Original Detection Options
--------------------------

:``-k --keep-all-tagged`` / ``-K --keep-all-untagged``:

    Don't delete any duplicates that are in tagged paths (``-k``) or that are
    in non-tagged paths (``-K``).
    (Tagged paths are those that were named after **//**).

:``-m --must-match-tagged`` / ``-M --must-match-untagged``:

    Only look for duplicates of which at least one is in one of the tagged paths.
    (Paths that were named after **//**).

    Note that the combinations of ``-kM`` and ``-Km`` are prohibited by ``rmlint``.
    See https://github.com/sahib/rmlint/issues/244 for more information.
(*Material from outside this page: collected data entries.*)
Output of a DFT surrogate for materials that may not exist (not simulated directly)

| compound | functional | remark | index of refraction at 633 nm |
|---|---|---|---|
| SnO₂-In₂O₃-MgO glass (molar ratio 66.7:25.8:7.5) | ML-r²SCAN with HSE06's shift | a learned potential made the glass; this method failed a lab check | 2.084 |
| amorphous La88N12 oxide | ML-r²SCAN with HSE06's shift | a learned potential made the glass; this method failed a lab check | 2.094 |
| amorphous N48H26Si26 at 1.795 g/cm³ | ML-r²SCAN with HSE06's shift | a learned potential made the glass; this method failed a lab check | 1.737 |
| amorphous Mo87La13 oxynitride with 8% N | ML-r²SCAN with HSE06's shift | a learned potential made the glass; this method failed a lab check | 2.014 |
| Ta₂O₅-Ga₂O₃-SiO₂ glass (molar ratio 67:16.5:16.5) | ML-r²SCAN with HSE06's shift | a learned potential made the glass; this method failed a lab check | 1.986 |
| non-crystalline Ni₆₅B₃₅ (2.305 g/cm3) | ML-r²SCAN with HSE06's shift | a learned potential made the glass; this method failed a lab check | 2.499 |
| HfO₂-doped P₂O₅ glass (18.2 mol% HfO₂) | ML-r²SCAN with HSE06's shift | a learned potential made the glass; this method failed a lab check | 1.581 |
| TiO₂-Al₂O₃-Bi₂O₃ glass (molar ratio 59.2:28.2:12.7) | ML-r²SCAN with HSE06's shift | a learned potential made the glass; this method failed a lab check | 2.162 |
| Li₂O-Nb₂O₅-SiO₂ glass (molar ratio 40.3:27.7:31.9) | ML-r²SCAN with HSE06's shift | a learned potential made the glass; this method failed a lab check | 1.867 |
| amorphous Si33B36H31 at 2.081 g/cm³ | ML-r²SCAN with HSE06's shift | a learned potential made the glass; this method failed a lab check | 3.34 |
| Al₀.₄₈Zr₀.₃₅La₀.₁₇O₀.₅₉N₀.₇₂ glass | ML-r²SCAN with HSE06's shift | a learned potential made the glass; this method failed a lab check | 2.296 |
| Si₀.₇₃Al₀.₁₅Ca₀.₁₂O₀.₈₇N₀.₆₃ glass | ML-r²SCAN with HSE06's shift | a learned potential made the glass; this method failed a lab check | 1.760 |
| SiO₂-GeO₂-SnO₂ glass (21 mol% GeO₂ and 5 mol% SnO₂, balance SiO₂) | ML-r²SCAN with HSE06's shift | a learned potential made the glass; this method failed a lab check | 1.518 |
| TiO₂-HfO₂ glass (34 mol% HfO₂, balance TiO₂) | ML-r²SCAN with HSE06's shift | a learned potential made the glass; this method failed a lab check | 2.309 |
| amorphous Si47La37Ta16 oxide | ML-r²SCAN with HSE06's shift | a learned potential made the glass; this method failed a lab check | 1.820 |
| HfO₂-Ta₂O₅-SiO₂-Al₂O₃ glass (molar ratio 78.2:7.3:10.1:4.5) | ML-r²SCAN with HSE06's shift | a learned potential made the glass; this method failed a lab check | 2.023 |
| amorphous Al75Hf25 oxide | ML-r²SCAN with HSE06's shift | a learned potential made the glass; this method failed a lab check | 1.803 |
| amorphous Si62Ta14Fe13Y11 oxide | ML-r²SCAN with HSE06's shift | a learned potential made the glass; this method failed a lab check | 1.675 |
| amorphous Si75Zr25 oxynitride with 39% N | ML-r²SCAN with HSE06's shift | a learned potential made the glass; this method failed a lab check | 1.905 |
| Zr₀.₉₁Ba₀.₀₉O₀.₇₈N₀.₇₅ glass | ML-r²SCAN with HSE06's shift | a learned potential made the glass; this method failed a lab check | 2.542 |
| Zr₆₁H₂₇Si₁₂ glass (1.892 g/cm3) | ML-r²SCAN with HSE06's shift | a learned potential made the glass; this method failed a lab check | 2.430 |
| amorphous Hf75Ba25 oxide | ML-r²SCAN with HSE06's shift | a learned potential made the glass; this method failed a lab check | 1.978 |
| Si₀.₄Hf₀.₃₇Al₀.₂₃O₁.₀₈N₀.₅₃ glass | ML-r²SCAN with HSE06's shift | a learned potential made the glass; this method failed a lab check | 1.973 |
| amorphous Hf55W28Co17 oxynitride with 38% N | ML-r²SCAN with HSE06's shift | a learned potential made the glass; this method failed a lab check | 2.362 |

:``-S --rank-by=criteria`` (**default\:** *pOma*):

    Sort the files in a group of duplicates into originals and duplicates by
    one or more criteria. Each criteria is defined by a single letter (except
    **r** and **x** which expect a regex pattern after the letter). Multiple
    criteria may be given as string, where the first criteria is the most
    important. If one criteria cannot decide between original and duplicate the
    next one is tried.

    - **m**: keep lowest mtime (oldest)           **M**: keep highest mtime (newest)
    - **a**: keep first alphabetically            **A**: keep last alphabetically
    - **p**: keep first named path                **P**: keep last named path
    - **d**: keep path with lowest depth          **D**: keep path with highest depth
    - **l**: keep path with shortest basename     **L**: keep path with longest basename
    - **r**: keep paths matching regex            **R**: keep path not matching regex
    - **x**: keep basenames matching regex        **X**: keep basenames not matching regex
    - **h**: keep file with lowest hardlink count **H**: keep file with highest hardlink count
    - **o**: keep file with lowest number of hardlinks outside of the paths traversed by ``rmlint``.
    - **O**: keep file with highest number of hardlinks outside of the paths traversed by ``rmlint``.
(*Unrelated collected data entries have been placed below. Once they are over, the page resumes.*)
Estimates, from a fitted model

For each compound: ML-estimated band gap [eV]; ML-estimated shear modulus [gigapascals]; ML-estimated high-frequency dielectric constant; ML-estimated Debye temperature [K]
Bi0.2Sb1.8O5 = 3.22 80 4.2 460
Ba2Si2Ag11AsSe14 = 1.45 13.8 7.4 170
BaTb2S4 = 2.77 33.3 5.6 270
Rb6Na2Zn9S13 = 3.59 19.0 4.2 250
NbCdSe3 = 0.87 22.6 12 190
YMg3As3 = 1.20 38.9 9 350
CuAgNO4 = 2.44 12.7 4.0 220
Mg2SiS4 = 4.27 32.6 4.7 420
Ga2TeS4 [I4/m] = 2.27 21.5 7.3 250
V0.78W0.22S2 = 0.59 31.8 15 310
FeSiSe2S = 1.58 19.6 7.1 230
Ba2AlIn0.95Tb0.05O5 = 3.72 46.7 3.5 350
PrAgAs3F19 = 4.72 7.7 1.9 190
HRhO2 = 2.05 79 7.0 510
Rb2Ga2S5 = 3.04 12.0 4.0 210
H2PbC2S2P2Cl2 = 2.95 8.4 4.6 180
ZnFeGaS4 = 2.02 26.4 6.0 320
InH6F3O3 = 6.36 14.9 2.2 340
LiGdS2 = 3.37 30.1 5.5 300
Ba4.2Sr1.8Ho2Pb4O17 = 2.12 55 4.6 330
Na0.25Tl0.75S = 1.50 13.1 7.5 160
In0.01Ga0.99P = 2.26 54 9 440
In0.25Yb0.75PO4 = 3.82 56 2.9 460
Ba2TiAg2Se4 = 1.45 22.0 6.9 200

# Surrogate-model predictions (not simulated directly)

With ML-r²SCAN+rVV10, we obtain for the (10-12) surface of Lu10Sn3Te3 in P-62m an E_vac − EF of 3.5 eV. Calculations on Sn_{Si} in Na2SnSi2O7 in P-1, triclinic with ML-DD-RSH-CAM (remark: further charges may be stable) yield a (+/0) CTL above the VBM of 2.6 eV. Calculations on HgCd4Se5 (mercury cadmium selenide) in P3m1, trigonal with ML-hybrid DFT (HSE06) yield a predicted band gap of 0.9 eV. With ML-r²SCAN+rVV10, we obtain for 73.9La2O3-26.1ZrO2 glass (mol%) (remark: a learned potential made the glass) an elastic modulus (E) of 84 GPa. With ML-SCAN, we obtain for Cu2ZnZrS4 (copper zinc zirconium sulfide) in P-42m, tetragonal an enthalpy of formation of -0.9 eV per atom. With ML-r²SCAN+rVV10, we obtain for 64.5TiO2-29La2O3-6.5SiO2 glass (mol%) (remark: a learned potential made the glass) an energy of formation from the elements of -3.6 eV per atom. Calculations on MoH15WC6BrO in C2/c with ML-r²SCAN+rVV10 yield a hole eff. mass of 14 m0. With ML-r²SCAN+rVV10, we obtain for amorphous Si79Al21 oxynitride with 50% N (remark: a learned potential made the glass) an energy of formation from the elements of -2.0 eV per atom.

# Neural-network predictions for real and hypothetical materials

Compound  Space group  Theory  Interband part of Im ε(ω) at a photon energy of 1 eV
Al5Au3F2Hf2Sc3  I4/mmm  ML-r2SCAN  28.3
In2PtZr6  P-62m  ML-r2SCAN  22.7
Ca2Ga2Pd7  C2/m  ML-r2SCAN  28.7
ErCuSn  P-62m  ML-r2SCAN  23.9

# Machine-learning estimates for materials that may not exist (not simulated directly)

## Ag2Se3Si (Cc), silver diffusion via vacancies, ion charge: 1, path: the easiest
ML-HSE06 on a learned potential's paths results
activation energy for migration: 0.20 eV

## Ca3Hf3ScSe4Te4 (P-3m1)
ML-r2SCAN results
bulk modulus K: 67 GPa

Approximate values from a learned model for real and hypothetical materials (not simulated directly).

With ML-G0W0 with spin-orbit coupling, we obtain for K7Al8Sb6As2P3 (I-42m) an estimated electronic band gap of 1.90 eV.
With ML-HSE06, we obtain for CaMgAl2P2O10 (P21/c) an estimated electronic band gap of 6.96 eV.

    Alphabetical sort will only use the basename of the file and ignore its case.
    One can have multiple criteria, e.g.: ``-S am`` will choose first alphabetically; if tied then by mtime.
    **Note:** original path criteria (specified using `//`) will always take first priority over `-S` options.

    For more fine grained control, it is possible to give a regular expression
    to sort by. This can be useful when you know a common fact that identifies
    original paths (like a path component being ``src`` or a certain file ending).

    To use the regular expression you simply enclose it in the criteria string
    by adding `<REGULAR_EXPRESSION>` after specifying `r` or `x`. Example: ``-S
    'r<.*\.bak$>'`` makes all files that have a ``.bak`` suffix original files.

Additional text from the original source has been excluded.